Load forecasting is the most effective the larger the dataset. For utilities today, that means decades of potential data before the next solar eclipse, although far less time between hurricane season and other extreme weather events that can and often do disrupt service and result in costly infrastructure upgrades. As such, load forecasting informs demand flexibility strategies like demand response, EV managed charging, or virtual power plants by assessing when demand may exceed supply based on weather or other events.
Load Shifting
As the name implies, load shifting is simply shifting load to off-peak periods of demand. Historically, that load shape has remained relatively consistent with demand peaking in the early evening hours to correspond with seasonal temperature extremes and more consumers at home. Load forecasting is an effective and reliable tool to assess when load-shifting strategies might be necessary, based on real-time and historical data. For example, utilities that currently utilize load forecasting technologies have the opportunity to learn specifics about how this solar eclipse and anything else like it might affect their energy output in the future. This is powerful data to look back on, especially given internal turnover and the fallibility of human memory, informing not just users, but future utility program managers and operations to come.

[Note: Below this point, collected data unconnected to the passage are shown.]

Relaxed structures from a DFT study of an O vacancy in a stack of amorphous HfO2 between Ti3AlC(001) electrodes

They can include metastable forms and reference structures, such as a clean host or a free molecule. Learned potentials proposed many of the starting structures, and made any amorphous part.

A periodic cell (Al24C16Hf63O125Ti56, net moment 1.5 μB), relaxed in r2SCAN:
284
Lattice="11.7866 0 0 0 11.7866 0 0.6227 -0.4848 26.7096" pbc="T T T"
Al 10.188 2.446 0.037
Ti 1.814 8.118 0.011
Al 7.384 11.067 0.035
Al 4.406 2.044 0.061
Al 1.66 10.849 0.056
Al 7.407 5.135 0.231
Al 4.541 8.01 0.17
Ti 2.992 3.655 1.843
Ti 0.065 6.656 1.814
Ti 8.938 9.59 1.774
Ti 8.932 0.793 1.94
Ti 0.068 3.702 1.924
Ti 8.974 6.699 1.937
Ti 2.982 0.655 2.046
Ti 5.951 0.711 2.012
C 1.539 2.18 1.972
C 4.484 5.117 2.032
C 10.374 5.18 1.958
Ti 2.975 6.543 2.027
C 7.462 8.102 1.968
Ti 0.105 9.595 1.971
Ti 5.998 9.567 2.037
C 4.488 11.004 1.987
C 10.383 11.053 1.992
C 7.42 2.209 2.072
Ti 5.917 3.622 2.131
Ti 8.885 3.715 2.122
C 1.552 8.081 2.078
Ti 0.068 0.725 2.209
Ti 5.983 6.608 2.198
Ti 3.071 9.494 2.197
Al 10.399 8.116 4.049
Ti 7.41 2.074 4.141
Al 4.471 2.166 4.107
Al 10.361 2.232 4.097
Ti 1.591 2.324 4.059
Ti 4.345 5.032 4.114
Al 1.524 5.12 4.093
Al 7.468 5.126 4.095
Ti 10.524 5.233 4.062
Ti 1.442 7.931 4.124
Al 4.5 8.059 4.103
Ti 7.547 8.243 4.055
Al 1.534 11.016 4.106
Ti 10.247 10.996 4.085
Ti 4.61 11.072 4.108
Al 7.446 11.053 4.101
Ti 5.973 6.599 5.973
Ti 3.05 9.521 6.042
Ti 3.006 0.711 6.128
Ti 11.789 0.79 6.06
C 1.534 2.196 6.1
Ti 8.957 3.632 6.143
C 10.389 5.167 6.132
Ti 8.931 6.649 6.05
C 7.423 8.092 6.121
Ti 11.83 9.56 6.121
C 7.419 2.193 6.216
Ti 5.957 3.644 6.152
C 4.497 5.119 6.208
Ti 2.992 6.55 6.199
C 1.55 8.09 6.197
Ti 5.986 9.589 6.244
C 4.473 11.014 6.209
C 10.371 11.066 6.162
Ti 5.933 0.718 6.32
Ti 3.079 3.587 6.332
Ti 11.887 3.711 6.301
Ti 8.861 9.613 6.296

Relaxed point defects in GaS (C2/m)

Each is one defect in a periodic cell, named by the atoms that it adds and removes. Nearby atoms may have rearranged, and its site needn't be the most stable one. Unless it was free, the lattice is the bulk crystal's, which may come from another functional.

One Ga vacancy (Ga23S24, charge +1, atomic moments summing to 1.4 μB), loosely relaxed in r2SCAN+rVV10:
47
Lattice="-7.9993 5.3698 -0.1372 -2.427 3.5799 9.0771 7.9993 8.9497 0.1372" pbc="T T T"
Ga -2.381 3.572 0.574
Ga -2.343 7.177 0.595
Ga 5.657 8.952 0.8
Ga -2.006 10.737 0.989
S -1.176 1.82 1.523
S -5.903 5.41 1.536
S -1.191 5.366 1.462
S -0.9 8.795 1.481
S -0.907 12.677 1.495
S 2.016 3.599 1.646
S 2.057 7.174 1.708
Ga -4.499 7.269 1.741
S 2.08 10.757 1.707
Ga -4.474 3.606 1.762
Ga 3.499 8.904 1.946
S -3.348 10.738 2.919
Ga -2.005 8.933 3.605
Ga -2.003 12.541 3.626
Ga -2.097 5.383 3.659
S -3.597 3.598 3.921
S -3.555 7.212 3.886
Ga 5.892 10.75 3.855
S 4.447 8.905 4.093
S -6.831 8.941 4.982
S 1.14 14.296 5.147
Ga -8.338 7.157 5.235
S 1.119 7.196 5.206
Ga -0.335 5.357 5.327
S 1.165 10.717 5.255
Ga -0.38 8.984 5.405
Ga -0.343 12.499 5.407
Ga -5.964 8.915 7.147
S -4.544 10.76 7.346
Ga -6.087 12.487 7.257
Ga 2.034 14.308 7.307
S -4.469 7.131 7.357
S -1.3 5.323 7.501
Ga 1.937 10.743 7.456
S -1.354 8.963 7.552
S 3.458 12.479 7.566
S -1.293 12.555 7.563
S -1.274 16.1 7.561
S -4.691 14.286 7.756
Ga -8.071 8.943 8.312
Ga -0.271 7.144 8.512
Ga -0.066 14.336 8.477
Ga -0.232 10.746 8.562

One Ga vacancy (Ga23S24, charge +3), loosely relaxed in r2SCAN+rVV10:
47
Lattice="-7.9993 5.3698 -0.1372 -2.427 3.5799 9.0771 7.9993 8.9497 0.1372" pbc="T T T"
S -4.853 9.05 0.339
Ga -2.4 3.593 0.628
Ga -1.977 6.991 0.561
Ga 5.653 8.923 0.906
Ga -1.9 10.791 0.987
Ga -4.201 7.052 1.483
S -0.827 8.798 1.487
S -1.248 1.822 1.566

Relaxed point defects in Cu2HgSiTeS3 (Cm)

Each is one defect in a periodic cell, named by the atoms that it adds and removes. Nearby atoms may have rearranged, and its site needn't be the most stable one. Unless it was free, the lattice is the bulk crystal's, which may come from another functional.

Al in place of one Si atom (AlCu24Hg12S36Si11Te12, charge -1), relaxed in r2SCAN:
96
Lattice="-0.3509 7.9746 -10.6306 -0.3509 -7.9746 -10.6306 -12.2174 0 -5.3019" pbc="T T T"
Hg -10.735 -0.015 -23.902
S -8.609 0.002 -22.6
Te -5.018 0.001 -22.534
Cu -12.742 -2.2 -21.245
Cu -8.743 -1.811 -21.223
Cu -8.74 1.814 -21.221
S -6.742 -2.271 -20.136
S -10.78 -1.73 -20.095
S -10.783 1.724 -20.1
S -6.74 2.267 -20.131
Si -10.821 -0.003 -18.819
Si -2.781 -0.002 -18.835
Hg -10.611 -4.003 -18.682
Hg -6.592 -0.01 -18.712
Hg -10.612 3.984 -18.684
S -8.401 -3.967 -17.406
S -12.419 0.001 -17.363
S -4.393 0.002 -17.393
S -8.402 3.969 -17.406
Te -4.856 -3.969 -17.256
Te -4.855 3.977 -17.254
Te -8.882 0.002 -17.224
Te -0.864 0.002 -17.224
Cu -8.561 -5.753 -15.965
Cu -8.558 5.758 -15.964
Cu -12.538 -6.191 -15.923
Cu -8.532 -2.195 -15.931
Cu -12.557 -1.794 -15.93
Cu -4.542 -1.785 -15.941
Cu -12.554 1.797 -15.93
Cu -4.538 1.789 -15.938
Cu -8.538 2.199 -15.934
Cu -0.53 2.203 -15.945
Cu -12.546 6.192 -15.926
S -6.566 -6.189 -14.908
S -6.566 6.185 -14.902
S -10.565 -5.724 -14.787
S -10.573 -2.267 -14.805
S -2.559 -2.26 -14.809
S -6.56 -1.74 -14.787
S -6.564 1.736 -14.792
S -10.572 2.263 -14.802
S -2.557 2.256 -14.804
S -10.57 5.717 -14.794
Si -10.621 -3.995 -13.515
Si -2.618 -3.989 -13.522
Si -6.618 -0.002 -13.533
Si -10.622 3.99 -13.515
Si -2.618 3.985 -13.522
Hg -6.417 -4.117 -13.432
Hg -10.419 -0.01 -13.375
Hg -2.401 -0.01 -13.375
Hg -6.415 4.1 -13.434
S -12.222 -3.982 -12.059
S -4.221 -3.984 -12.078
S -8.217 0.002 -12.074
S -12.223 3.984 -12.058
S -4.22 3.987 -12.077
Te -8.691 -3.977 -11.914
Te -0.687 -3.991 -11.916
Te -4.698 0.002 -11.913
Te -8.69 3.982 -11.914
Te -0.687 3.994 -11.916
Cu -4.349 -5.781 -10.631
Cu -12.38 -2.198 -10.611
Cu -4.35 -2.198 -10.634
Cu -8.362 -1.782 -10.628
Cu -8.358 1.785 -10.626
Cu -12.384 2.2 -10.613
Cu -4.355 2.2 -10.635
Cu -4.343 5.783 -10.628
S -2.358 -6.257 -9.497
S -6.383 -2.261 -9.498
S -10.394 -1.723 -9.494
S -2.371 -1.729 -9.497
S -10.397 1.719 -9.497
S -2.374 1.725 -9.501
S -6.38 2.256 -9.494
S -2.357 6.252 -9.491
Si -6.44 -3.992 -8.215
Si -10.455 -0.002 -8.205
Si -2.421 -0.002 -8.218
Si -6.441 3.987 -8.216
Hg -2.197 -4.016 -8.067
Hg -2.197 3.996 -8.067
Hg -6.227 -0.01 -8.039
S -4.015 0.002 -6.762
S -12.044 0 -6.747
Te -8.534 0.004 -6.594
Te -0.498 0.001 -6.603
Cu -4.165 -1.795 -5.332
Cu -4.16 1.802 -5.336
S -2.199 -2.272 -4.183
S -2.196 2.269 -4.18
Al -6.301 -0.001 -2.915
Hg -2.051 -0.008 -2.705

Al in place of one Si atom (AlCu24Hg12S36Si11Te12, charge +1), loosely relaxed in r2SCAN:
96
Lattice="-0.3509 7.9746 -10.6306 -0.3509 -7.9746 -10.6306 -12.2174 0 -5.3019" pbc="T T T"
Hg -10.761 -0.019 -23.924
S -8.626 -0.001 -22.618
Te -5.013 0.001 -22.526
Cu -12.737 -2.202 -21.251
Cu -12.738 2.198 -21.25
Cu -8.737 -1.804 -21.23
Cu -8.729 1.804 -21.235
S -6.734 -2.269 -20.143
S -10.777 -1.736 -20.107
S -10.774 1.719 -20.112
S -6.733 2.268 -20.143
Si -10.827 -0.008 -18.828
Si -2.788 -0.002 -18.847
Hg -10.628 -4.007 -18.689
Hg -6.603 -0.004 -18.713
Hg -10.624 3.98 -18.691
S -8.409 -3.964 -17.416
S -12.425 0 -17.377
S -4.4 0.001 -17.407
S -8.407 3.968 -17.419
Te -4.855 -3.964 -17.267
Te -4.857 3.973 -17.259
Te -8.888 0 -17.23
Te -0.873 -0.001 -17.229
Cu -8.552 -5.745 -15.968
Cu -4.536 -1.781 -15.95
Cu -8.549 5.754 -15.969
Cu -12.537 -6.191 -15.926
Cu -8.534 -2.194 -15.943
Cu -12.555 -1.792 -15.938
Cu -12.555 1.792 -15.938
Cu -4.529 1.784 -15.945
Cu -8.54 2.198 -15.944
Cu -12.544 6.191 -15.931
S -6.557 -6.172 -14.911
S -6.56 6.174 -14.908
S -10.563 -5.728 -14.797
S -10.574 -2.271 -14.816
S -2.557 -2.266 -14.821
S -6.562 -1.733 -14.81
S -6.563 1.725 -14.816
S -10.574 2.263 -14.815
S -2.552 2.264 -14.817
S -10.566 5.716 -14.809
Si -10.629 -3.994 -13.521
Si -2.625 -3.992 -13.532
Si -6.623 -0.001 -13.536
Si -10.627 3.984 -13.525
Si -2.622 3.989 -13.532
Hg -6.427 4.059 -13.455
Hg -6.433 -4.072 -13.446
Hg -10.431 -0.01 -13.38
Hg -2.407 -0.009 -13.381
S -12.23 -3.987 -12.069
S -4.233 -3.991 -12.093
S -8.225 -0.001 -12.084
S -12.229 3.985 -12.07
S -4.231 3.989 -12.094
Te -8.697 -3.984 -11.915
Te -0.697 -3.993 -11.919
Te -4.703 0.002 -11.917
Te -8.694 3.987 -11.919
Te -0.693 3.993 -11.92
Cu -4.337 -5.78 -10.635
Cu -12.38 -2.201 -10.614
Cu -4.35 -2.206 -10.64
Cu -8.363 -1.783 -10.629
Cu -8.362 1.786 -10.631
Cu -12.385 2.203 -10.618
Cu -4.361 2.209 -10.639
Cu -4.333 5.781 -10.635
S -2.358 -6.252 -9.503
S -6.383 -2.259 -9.508
S -10.395 -1.724 -9.499
S -2.373 -1.727 -9.509
S -10.398 1.723 -9.505
S -2.377 1.724 -9.516
S -6.387 2.252 -9.503
S -2.357 6.248 -9.502
Si -6.444 -3.987 -8.223
Si -10.459 -0.002 -8.213
Si -2.425 -0.002 -8.227
Si -6.447 3.98 -8.225
Hg -2.205 -3.987 -8.071
Hg -6.238 -0.016 -8.053
Hg -2.201 3.97 -8.079
S -12.052 0.001 -6.756
S -4.025 0.002 -6.776
Te -8.534 0.007 -6.599
Te -0.506 0.001 -6.609
Cu -4.167 -1.797 -5.336
Cu -4.161 1.813 -5.349
S -2.198 -2.261 -4.193
S -2.198 2.261 -4.192
Al -6.311 -0.001 -2.929
Hg -2.058 -0.007 -2.714

One interstitial H atom (Cu12HHg6S18Si6Te6, charge +1), loosely relaxed in r2SCAN:
49
Lattice="3.8385 7.9746 -5.3198 -3.8385 7.9746 5.3198 8.2034 -3.9873 5.3064" pbc="T T T"
Hg 6.084 7.241 -2.438
S 4.162 3.992 -1.503
Te 3.733 8.07 -1.4
Cu 4.045 2.223 -0.058
Cu 4.038 5.86 -0.102
Cu 8.008 6.176 -0.087
Cu 4.051 10.221 -0.015
S 1.941 2.411 1.045
S 9.997 5.698 1.048
S 1.968 13.534 1.037
S 5.997 1.719 1.087
S 10.046 2.234 1.062
S 1.992 5.786 1.056
S 5.992 6.236 1.089
S 6.004 9.692 1.097
S 1.995 10.127 1.078
H 2.036 1.532 2.047
Si 9.979 3.962 2.315
Si 5.957 -0.012 2.357
Si 1.919 4.16 2.425
Si 5.941 7.96 2.372
Si 1.926 11.832 2.36
Hg 6.173 3.981 2.545
Hg 2.121 7.968 2.63
S 0.308 4.028 3.83
S 8.39 3.996 3.783
S 4.349 7.973 3.839
S 4.391 0.049 3.867
Te 7.888 0.052 3.962
Te 3.853 4.002 3.987
Te 7.879 7.956 3.968
Te 3.856 11.923 3.976
Te -0.193 7.978 4.054
Cu 8.148 -2.159 5.203
Cu 8.211 10.165 5.216
Cu 4.201 1.831 5.34
Cu 8.205 2.254 5.255
Cu 0.208 5.782 5.329
Cu 8.219 5.761 5.263
Cu 4.21 6.19 5.286
Cu 4.216 9.752 5.308
S 6.19 2.266 6.408
S 6.192 5.702 6.399
S 2.178 6.225 6.431
Si 6.13 3.987 7.69
Hg 6.306 -0.023 7.816
Hg 6.331 7.927 7.82
Hg 2.325 3.951 7.889
S 4.525 3.994 9.143

One interstitial H atom (Cu12HHg6S18Si6Te6, charge -1), relaxed in r2SCAN:
49
Lattice="3.8385 7.9746 -5.3198 -3.8385 7.9746 5.3198 8.2034 -3.9873 5.3064" pbc="T T T"
Hg 6.007 7.838 -2.7
Hg 2.022 4.005 -2.608
Te 3.674 7.997 -1.315
S 4.181 4.028 -1.219
Cu 8.023 6.085 -0.088
Cu 0.078 9.681 -0.06
Cu 0.025 1.802 0.01
Cu 0.021 6.19 -0.022
Cu 4.071 10.2 -0.008
Cu 4.002 2.18 0.064
Cu 3.991 5.862 0.116
S 2.012 13.757 1.047
S 6.02 1.706 1.099
S 10.034 2.251 1.066
S 10.006 5.693 1.076
S 6.017 6.238 1.12
S 6.035 9.681 1.105
S 2.03 10.153 1.058
S 1.969 2.233 1.183
S 1.95 5.74 1.184
H 0.097 11.942 1.441
Si 1.432 11.955 2.164
Si 9.974 3.957 2.343
Si 5.956 -0.014 2.377
Si 1.928 3.984 2.415
Si 5.971 7.968 2.379
Hg 6.142 3.949 2.521
Hg 2.167 8.069 2.629
Hg 6.063 11.935 2.707
S 8.359 3.948 3.784
S 4.38 -0.011 3.867
S 0.336 4.004 3.875
S 4.384 7.995 3.86
Te 3.646 11.966 3.862
Te 7.867 -0.001 4.007
Te 3.868 4 4.013
Te -0.169 7.984 4.019
Te 7.881 7.965 3.995
Cu 4.206 9.877 5.241
Cu 8.253 10.247 5.226
Cu 4.233 1.796 5.315
Cu 0.228 5.793 5.331
Cu 4.246 6.214 5.308
S 6.202 2.239 6.434
S 6.227 5.705 6.407
S 2.206 6.249 6.431
Si 6.135 3.992 7.672
Hg 6.345 -0.064 7.876
S 4.517 4.033 9.109

One interstitial Zn atom (Cu12Hg6S18Si6Te6Zn), loosely relaxed in r2SCAN:
49
Lattice="3.8385 7.9746 -5.3198 -3.8385 7.9746 5.3198 8.2034 -3.9873 5.3064" pbc="T T T"
Te 3.593 8.022 -1.272
S 4.464 4.036 -1.137
Cu 3.983 2.154 0.047
Cu 8 6.171 0.021
Cu 3.976 10.205 0.026
Cu 3.981 5.895 0.091
Cu -0.036 9.843 0.14
Cu -0.005 14.153 0.15
S 1.923 2.248 1.088
S 9.922 2.535 1.063
S 1.923 5.689 1.107
S 10.013 5.853 1.114
S 5.967 9.673 1.13
S 5.929 1.663 1.19
S 5.991 6.255 1.168
S 1.989 10.259 1.224
S 2.006 13.667 1.224
Hg -0.932 12.084 2.112
Si 1.838 3.956 2.383
Si 9.888 4.138 2.394
Si 5.975 7.97 2.434
Si 5.82 -0.044 2.488
Hg 2.088 7.925 2.547
Hg 2.022 0.038 2.579
Hg 6.131 3.997 2.614
Hg 6.212 11.837 2.648
Si 2.047 11.965 2.564
S 4.308 7.989 3.85
S 4.197 -0.024 3.886
Te 7.874 -0.036 3.889
S 0.292 3.999 3.89
S 8.318 4.078 3.882
Te 3.773 3.908 3.954
Te -0.204 7.98 3.99
Te 7.869 8.009 4.056
Te 3.974 11.91 4.106
Cu 3.825 6.17 5.108
Cu 8.178 -2.192 5.243
Cu 8.22 2.182 5.183
Cu 4.169 1.755 5.348
Cu 0.115 5.801 5.32
Cu 4.156 9.632 5.461
S 6.001 5.315 6.194
S 6.199 2.103 6.392
S 2.046 6.184 6.518
Zn 5.008 7.399 6.879
Si 6.074 3.818 7.68
Hg 6.308 -0.006 7.859
S 4.558 3.914 9.21

One interstitial Zn atom (Cu12Hg6S18Si6Te6Zn, charge +1, atomic moments summing to 0.7 μB), loosely relaxed in r2SCAN:
49
Lattice="3.8385 7.9746 -5.3198 -3.8385 7.9746 5.3198 8.2034 -3.9873 5.3064" pbc="T T T"
Hg 1.933 11.896 -2.648
S 4.335 4.101 -1.335
Te 3.648 8.006 -1.271
Cu 4.005 2.195 -0.069
Cu 8.055 6.248 0.005
Cu 4.02 10.18 0.038
Cu 0.068 14.173 0.02
Cu 4.025 5.885 0.133
Cu 0.057 9.728 0.086
S 9.994 2.569 0.935
S 5.974 1.717 1.092
S 1.985 2.222 1.093
S 1.943 5.631 1.083
S 10.047 5.845 1.118
S 6.014 9.674 1.139
S 2.018 13.751 1.147
S 6.042 6.248 1.161
S 1.979 10.242 1.284
Si 5.945 -0.003 2.388
Si 1.915 3.923 2.406
Si 9.958 4.12 2.388
Si 5.991 7.969 2.442
Si 2.031 12.058 2.453
Hg 2.121 0.05 2.64
Hg 6.155 3.95 2.573
Zn -0.423 10.268 2.59
Hg 2.28 7.611 2.685
S 4.345 0.011 3.831
S 8.364 4.003 3.846
Te 7.923 -0.046 3.908
S 0.335 3.983 3.895
S 4.392 8.005 3.923
Te 3.845 3.963 4
Te -0.146 7.916 3.952
Te 3.944 12.037 4.017
Te 7.856 7.96 4.122
Cu 8.182 2.131 5.198
Cu 8.213 -2.197 5.262
Cu 4.187 1.765 5.308
Cu 4.179 6.18 5.284
Cu 4.128 9.829 5.289
Cu 0.222 5.682 5.423
S 6.129 5.386 6.315
S 6.189 2.017 6.402
S 2.182 6.248 6.429
Hg 6.275 8.362 7.531
Si 6.07 3.731 7.646
Hg 2.364 3.957 7.863
S 4.554 3.937 9.144

One interstitial Zn atom (Cu24Hg12S36Si12Te12Zn, charge +2), relaxed in r2SCAN:
97
Lattice="-0.3509 7.9746 -10.6306 -0.3509 -7.9746 -10.6306 -12.2174 0 -5.3019" pbc="T T T"
Hg -10.742 0.045 -23.958
S -8.557 0.03 -22.674
Te -5.04 0.037 -22.559
Cu -8.695 -1.74 -21.209
Cu -8.716 1.816 -21.225
Cu -12.738 2.197 -21.207
S -6.704 -2.229 -20.097
S -10.745 -1.703 -20.101
S -10.751 1.729 -20.105
S -6.735 2.269 -20.116
Si -10.813 0.014 -18.805
Si -2.782 0.121 -18.842
Hg -10.593 -4.009 -18.729
Hg -6.611 0.053 -18.674
Hg -10.604 3.93 -18.643
S -8.413 -3.97 -17.386
S -12.42 -0.001 -17.356
S -4.384 -0.006 -17.401
S -8.404 3.991 -17.358
Te -8.896 0.003 -17.189
Te -0.848 0.033 -17.244
Te -4.888 3.962 -17.182
Te -4.93 -4.082 -17.146
Cu -12.553 -6.182 -15.956
Cu -8.543 -5.769 -15.952
Cu -4.566 -1.803 -15.964
Cu -8.494 5.815 -15.972
Cu -12.481 6.233 -15.986
Cu -8.528 -2.185 -15.916
Cu -12.546 1.79 -15.919
Cu -4.523 1.752 -15.917
Cu -8.533 2.186 -15.934
Cu -0.549 -2.079 -15.82
S -10.608 -2.364 -14.875
S -6.564 -6.269 -14.831
S -10.576 -5.747 -14.826
S -2.587 -2.262 -14.822
S -6.562 -1.716 -14.774
S -6.562 1.73 -14.784
S -2.547 2.247 -14.782
S -10.527 5.813 -14.837
S -6.554 6.251 -14.796
S -10.586 2.293 -14.673
Si -2.608 -4.006 -13.559
Si -10.638 -4.058 -13.516
Si -6.584 0.01 -13.499
Si -2.594 3.965 -13.493
Si -10.551 4.129 -13.54
Hg -6.426 -4.035 -13.389
Hg -2.399 -0.018 -13.369
Hg -6.388 3.994 -13.381
Hg -10.249 -0.5 -13.217
S -12.241 -4.015 -12.065
S -4.214 -4.006 -12.121
S -12.263 4.101 -12.14
Te -0.672 -4.01 -11.97
S -8.166 0.045 -12.006
S -4.197 4.002 -12.047
Te -8.712 -3.98 -11.914
Te -4.668 0.004 -11.867
Te -0.68 3.997 -11.865
Te -8.681 4.056 -11.886
Cu -4.368 -2.244 -10.664
Cu -0.37 -1.827 -10.683
Cu -12.39 2.199 -10.691
Cu -4.362 5.817 -10.66
Cu -4.371 -5.751 -10.633
Cu -8.35 -1.789 -10.621
Cu -8.339 1.853 -10.609
Cu -4.359 2.234 -10.61
Cu -12.306 -2.383 -10.469
S -10.407 1.718 -9.563
S -2.331 6.443 -9.623
S -2.374 -6.172 -9.531
S -6.377 -2.298 -9.505
S -10.362 -1.751 -9.46
S -2.383 -1.837 -9.524
S -6.374 2.288 -9.474
S -2.379 1.649 -9.399
Si -6.446 -3.997 -8.18
Si -2.487 -0.167 -8.213
Si -10.453 0.014 -8.234
Si -6.459 4.016 -8.197
Hg -6.257 -0.045 -8.117
Hg -2.254 -4.035 -8.006
Zn -0.483 2.106 -8.044
Hg -2.495 4.639 -7.957
S -4.057 -0.083 -6.761
S -12.058 0.029 -6.795
Te -0.487 -0.126 -6.605
Te -8.526 0.033 -6.629
Cu -4.163 -1.822 -5.268
Cu -4.157 1.673 -5.286
S -2.168 -2.292 -4.166
S -2.178 2.253 -4.233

Examples of load shifting include the aforementioned demand response and EV managed charging. These programs shift customer demand through device control schemes that connect utilities to end users, ceding control of homeowner devices during specified event windows for willing participants. This allows utilities to shift demand to cheaper, less energy-intensive hours of usage, lowering customers’ costs while increasing energy security.
Generation
Virtual power plants are more than a buzzword, but an increasingly prevalent reality. Virtual power plants can function in many ways, including by aggregating the very same community solar assets impacted by solar eclipses and cloudy, inclement weather. On sunny days, one application for virtual power plants is to aggregate the excess solar of participating customers, redistributing it to the grid. This application of demand flexibility is increasingly common and promises to become more so with the proliferation of virtual power plant technology. Load forecasting can guide these initiatives by informing utilities on the optimal times for demand flexibility programs or energy purchases.
Load Forecasting, Solar Eclipses, & More Conclusion
While the next solar eclipse in the U.S. is decades away, that doesn’t mean that the lessons learned on April 8, 2024, won’t continue to yield interesting and informative insights. Especially considering the anticipated increases in volatile weather events and temperature extremes, planning for tomorrow remains crucial. Load forecasting offers an analytical approach to load planning that easily informs the demand events and energy needs that you can expect in the future.